Examples are many. Recently there was the bombing in Boston. People died and the hunt began for the perpetrators. From the way people behaved in front of their television, one would have believed that the bombing occurred in Guyana. People stayed glued to the television when the bombing occurred and they talked well into the night.
By the second day the interest started to wane. Yes, there were those who stayed interested but the vast majority did not display the same interest they did when the bombing occurred. Their interest peaked when they heard that one of the suspects was killed and that there was the hunt for the second. Interest peaked when the second person was located and when he was taken into custody.
Three days later no one seemed to care. Not even when the second suspect was being charged did the interest switch back to that event. Today, if someone were to ask Guyanese about the name of the suspects it is hardly likely that more than a handful would be able to do so.
It was the same thing when the plane crashed in Plaisance. The attention of the nation was focused on the village for all of two days. Today, some two weeks after that plane crash, the first in a village in Guyana, many people simply could not be bothered. The villagers would still pass by the site but even the reporters seem to have lost interest.
One enterprising reporter visited the woman who lost her home to fire from the crash and did a story, but such is the interest in that incident.
There are many more such cases of shortened interest. People are hardly interested in May Day parades. The crowds that line the route have dwindled. Even the workers taking in the parade hardly seem to bother. They use the holiday to do their own business.
The late Dr Cheddi Jagan knew Guyanese and their interest in events and made bold to say that Guyana is a three-day wonder. This may be the reason why many crimes remain unsolved. There was a murder in Beterverwagting in 1989. There was a dance and a young man was stabbed to death.
The killer fled to Suriname and remained there for a few years before returning to the village. He is still there, some say mad as a hatter, but walking around without fear of arrest. I am left to wonder whether, apart from the people closely associated with the victim, anyone is worried. For sure the police have not made any attempt to resurrect interest in this crime.
A man killed his wife and took their son to the border with Suriname before sending him back to his grandmother. That man remains at large and there seems to be no effort to have him sent back, although Guyana has an extradition treaty with the neighbouring republic.
That is why when President Bharrat Jagdeo freed up the radio frequencies and there was talk, the noise subsided almost as soon as it began. The issue was almost dead until a Member of Parliament, Cathy Hughes, decided to ask about the issue of these licences. She had applied for a radio frequency and she had been ignored.
The information provided by Prime Minister Sam Hinds was a shocker, but even then the noise lasted for no more than two days, until the publisher of Kaieteur News took the bit between his teeth and mounted a serious protest. He organized protests outside his office, outside State House, outside Office of the President and even outside one of the private media houses.
But while this was happening he found out that no other media house had the urge to protest. At HBTV which broadcasts on Channel Nine, not one staff member came out.
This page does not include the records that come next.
Q: What does HISS give for a Mg_Si center in Si (net spin 1 μB at charge -1 and 0 μB at charge -2) (remark: such values missed their lab check)?
A: The free-to-bound emission linewidth at 0 K (electron capture in charge state -1) is 0.18 eV and the spectral width of the emission at T = 0 K (h⁺ capture, initial q = -2) is 0.17 eV.

Q: What does HSE06 hybrid DFT give for Tc on Hf's site in monoclinic HfO2 (space group P21/c) (net spin 1 μB at charge +2 and 2 μB at charge +1) (remark: such values missed their lab check)?
A: The free-to-bound emission linewidth at 0 K (electron capture in charge state +2) is 0.53 eV.

Q: What does DD-r²SCAN give for a Rh_Zr center in monoclinic ZrO2 (net spin 0 μB at charge -1 and 1 μB at charge -2) (remark: one charge is never the lowest (negative U); the host also self-traps holes; such values missed their lab check)?
A: The spectral width of the emission at T = 0 K (h⁺ capture, initial q = -2) is 0.59 eV.

Task: estimate the HISS result for the Mn_Ga–Va_Ga pair in GaN (net spin 2 μB at charge -1 and 3 μB at charge -2) (remark: the spin is unsure; may be a broken-symmetry spin state; such values missed their lab check).
Answer: free-to-bound emission linewidth at 0 K (electron capture in charge state -1) 0.45 eV and spectral width of the emission at T = 0 K (h⁺ capture, initial q = -2) 0.43 eV

Task: estimate the r2SCAN meta-GGA result for N on Si's site in beta-Si3N4 (space group P63/m) (net spin 0 μB at charge -1 and 1 μB at charge -2) (remark: such values missed their lab check).
Answer: free-to-bound emission linewidth at 0 K (electron capture in charge state -1) 0.62 eV and spectral width of the emission at T = 0 K (h⁺ capture, initial q = -2) 0.63 eV

Q: What does HISS give for Mg on Si's site in α-quartz SiO2 (space group P3221) (net spin 1 μB at charge +1 and 0 μB at charge 0) (remark: it has rearranged away from the named sites; the same atoms are lower as another defect; such values missed their lab check)?
A: The free-to-bound emission linewidth at 0 K (electron capture in charge state +1) is 0.68 eV.

Q: What does DD-r²SCAN give for a Va_C center in 4H-SiC (on the quasi-cubic site of C, net spin 1 μB at charge +1 and 0 μB at charge 0, in a metastable form at charge 0) (remark: a lower electronic state was found; such values missed their lab check)?
A: The free-to-bound emission linewidth at 0 K (electron capture in charge state +1) is 0.41 eV and the spectral width of the emission at T = 0 K (h⁺ capture, initial q = 0) is 0.45 eV.

Q: What does DD-r²SCAN give for a vacancy of Si next to a vacancy of Si in zinc-blende SiGe (space group F-43m) (an ordered alloy, net spin 1 μB at charge +1 and 0 μB at charge 0) (remark: the same atoms are lower as another defect; it has rearranged away from the named sites; the spin is unsure; may be a broken-symmetry spin state; such values missed their lab check)?
A: The free-to-bound emission linewidth at 0 K (electron capture in charge state +1) is 0.08 eV.

Task: estimate the HISS result for an Ag_Ge center in Ge (net spin 1 μB at charge 0 and 2 μB at charge -1) (remark: the spin is unsure; such values missed their lab check).
Answer: free-to-bound emission linewidth at 0 K (electron capture in charge state 0) 0.05 eV and spectral width of the emission at T = 0 K (h⁺ capture, initial q = -1) 0.06 eV

Task: estimate the HISS result for As on O's site in β-Ga2O3 (space group C2/m) (on the O site with 4 Ga neighbours at a mean 2.01 Å, net spin 1 μB at charge +4 and 0 μB at charge +3) (remark: it has rearranged away from the named sites; one charge is never the lowest (negative U); an unsure charge correction; one vibration describes it poorly; the host also self-traps holes; such values missed their lab check).
Answer: spectral width of the emission at T = 0 K (h⁺ capture, initial q = +3) 0.46 eV

Q: What does DD-r²SCAN give for the Va_O–Va_O pair in ZnGaInO4 (space group P2/m) (with its cations ordered, on the O site with 3 In + 1 Zn neighbours at a mean 2.12 Å and the O site with 3 In + 1 Zn neighbours at a mean 2.12 Å, net spin 1 μB at charge +1 and 0 μB at charge 0, in a metastable form at charge 0) (remark: one charge is never the lowest (negative U); such values missed their lab check)?
A: The spectral width of the emission at T = 0 K (h⁺ capture, initial q = 0) is 0.41 eV.

Q: What does r2SCAN meta-GGA give for a S_O center in corundum (Al2O3) (net spin 1 μB at charge +1 and 0 μB at charge 0) (remark: one charge is never the lowest (negative U); such values missed their lab check)?
A: The free-to-bound emission linewidth at 0 K (electron capture in charge state +1) is 0.73 eV.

The owners certainly did not. Perhaps the authorities, safe in the knowledge that Guyana is a seven-day wonder at worst, did nothing. But Glenn Lall was not to be denied.
Today his objection to the allocation of the frequencies has led to a series of international condemnations of the action by President Jagdeo. United States Ambassador to Guyana, Brent Hardt, made a most interesting statement.
“Last year, I welcomed the decision by the Government to free the radio airwaves and end the model of limited, state-influenced radio. Radio is such an integral part of the public square throughout the Caribbean, and opening up that square in Guyana as it is in other Caribbean countries will do much to generate a more inclusive, participatory public dialogue on issues of the day for the people of Guyana. “While new radio broadcasting licences are welcome, the process by which such licences are issued must be fair and transparent. Guyana created a reasonable foundation for such a process through its 2011 Broadcasting Legislation, which paved the way for the creation of a National Broadcast Authority. It is now time for the Authority to do its work — to promptly review and approve qualified applicants, including many long established media houses whose applications in various forms have been pending since the late 1990’s.”
The independent, Vienna-based International Press Institute (IPI), in its assessment, noted, “While IPI was previously aware of allegations that broadcast licences have been unfairly distributed in Guyana, our visit revealed the full depth and gravity of this issue.”
Mission Director Allison Bethel-McKenzie added: ”It is unthinkable that the licence applications of certain media have been delayed or ignored for nearly two decades. This practice clearly clashes with international standards on broadcast rights. We call upon the newly constituted Broadcast Authority to immediately undertake a speedy, fair, and independent review of any outstanding licence applications.”
The radio licence issue has not gone away after seven days.